Prompt 1: According to the blog archive for May, 2007, at which branch of the Queensborough public library did the narrator come across The Art of the Middlegame in Chess?
Prompt 2: Check each statement against the blog archive for May, 2007, answering yes if it agrees and no if it does not, and quote the deciding words exactly: (a) The father sometimes let the narrator win on purpose. (b) The narrator studied the chess book in secret. (c) The obsession with chess lasted five or six years.

Excerpt provided:

⟨

Feeds:
Posts
Comments

Archive for May, 2007

2 1/2 Minutes

This blog is now available as a Kindle book – click here

My father taught me how to play chess when I was about six years old. Of course, he would beat me every time. It was not in his nature to let me “win” every now and then. Worse, when he did beat me, he would sit back and laugh – he had a distinct sadistic streak which manifested itself in ways such as this. So I stopped playing, refused to take any more psychological abuse.

When I was about twelve, I stumbled on Evgeny Alexandrovich Znosko-Borowski’s The Art of the Middlegame in Chess at the Main Street Flushing branch of the Queensborough public library.  I studied it in secret and a month or two later surprised my father by challenging him to play a game. What’s more, I won! – and I sat back and laughed. That started me on a five or six year obsession with chess.

⟩

Source data:
⟨

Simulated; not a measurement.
{"formula": "Ca2Zn4Ge3Si", "space_group": "P-4m2", "property": "plasma frequency and Fermi velocity", "method": {"name": "r²SCAN", "program": "The DFT code and BoltzTraP2 26.3.1", "known_error": "In our tests on 28 metals, its plasma frequencies missed the measured ones by 13% in the median and were mostly too high, most of all in the magnets Fe and FeSn, at 1.7 and 2.6 times the measured."}, "notes": ["BoltzTraP2 interpolated the bands from 4761 irreducible k-points. The sums over the Fermi surface are at 300 K, without spin–orbit coupling. The plasma frequency is Drude's, unscreened. All electrons are taken to have one mean free path λ, which isn't calculated. Correlations that make electrons heavier are left out."], "structure": {"cell": {"a": 4.213, "c": 10.577}, "sites": [["Ca", "2g", 0, 0.5, 0.2503], ["Zn", "1a", 0, 0, 0], ["Zn", "1b", 0.5, 0.5, 0], ["Zn", "2g", 0, 0.5, 0.6335], ["Ge", "1c", 0.5, 0.5, 0.5], ["Ge", "2g", 0, 0.5, 0.8621], ["Si", "1d", 0, 0, 0.5]], "relaxed_in": "r²SCAN", "starting_structure": "a calculated one from the Alexandria database"}, "values": {"plasma_frequency_eV": 5.02, "rms_fermi_velocity_1e5_m_per_s": 10.1, "resistivity_times_mean_free_path_1e-16_ohm_m2": 21.8, "lowest_plasma_frequency_eV": 1.63, "highest_plasma_frequency_eV": 6.04, "resistivity_times_mean_free_path_along_best_axis_1e-16_ohm_m2": 15.5, "resistivity_times_mean_free_path_along_worst_axis_1e-16_ohm_m2": 122}, "ground_state": {"method": "r²SCAN", "program": "dft", "energy_above_hull_meV_per_atom": 40, "magnetic_order": "none"}, "notes_on_the_results": {"notes": ["The plasma frequency is 6.04 eV in the ab plane and 1.63 along c, with a root mean square of 5.02. On their own k-mesh, these sums have 0.18 states per eV and atom at the Fermi level.", "The resistivity times λ is 15.5 × 10⁻¹⁶ Ω m² in the ab plane and 122 along c, with a harmonic mean of 21.8."]}, "run_times": {"this_property": ["r²SCAN single point with band energies (10 atoms, 256 k-points, bands at 50 k-points): 25 s on 4 vCPUs (AMD EPYC).", "r²SCAN single point with band energies, 11 runs (10 atoms, 256 k-points): from 10 s (bands at 126 k-points) to 69 s (bands at 2,380 k-points) on 16 vCPUs (AMD EPYC), summing to 6.0 min.", "BoltzTraP2, band interpolation and Boltzmann transport, 5 runs (10 atoms, 5 bands): from 8 s (276 irreducible k-points) to 29 s (1,768 irreducible k-points) on 4 vCPUs (AMD EPYC), summing to 67 s.", "BoltzTraP2, band interpolation and Boltzmann transport (10 atoms, 5 bands, 4,761 irreducible k-points): 1.9 min on 32 vCPUs (AMD EPYC).", "Together these used 2.7 vCPU-hours."]}}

⟩

Exercise response 1: The Main Street Flushing branch.

Exercise response 2:
(a) No: "It was not in his nature to let me “win” every now and then."
(b) Yes: "I studied it in secret"
(c) Yes: "a five or six year obsession with chess"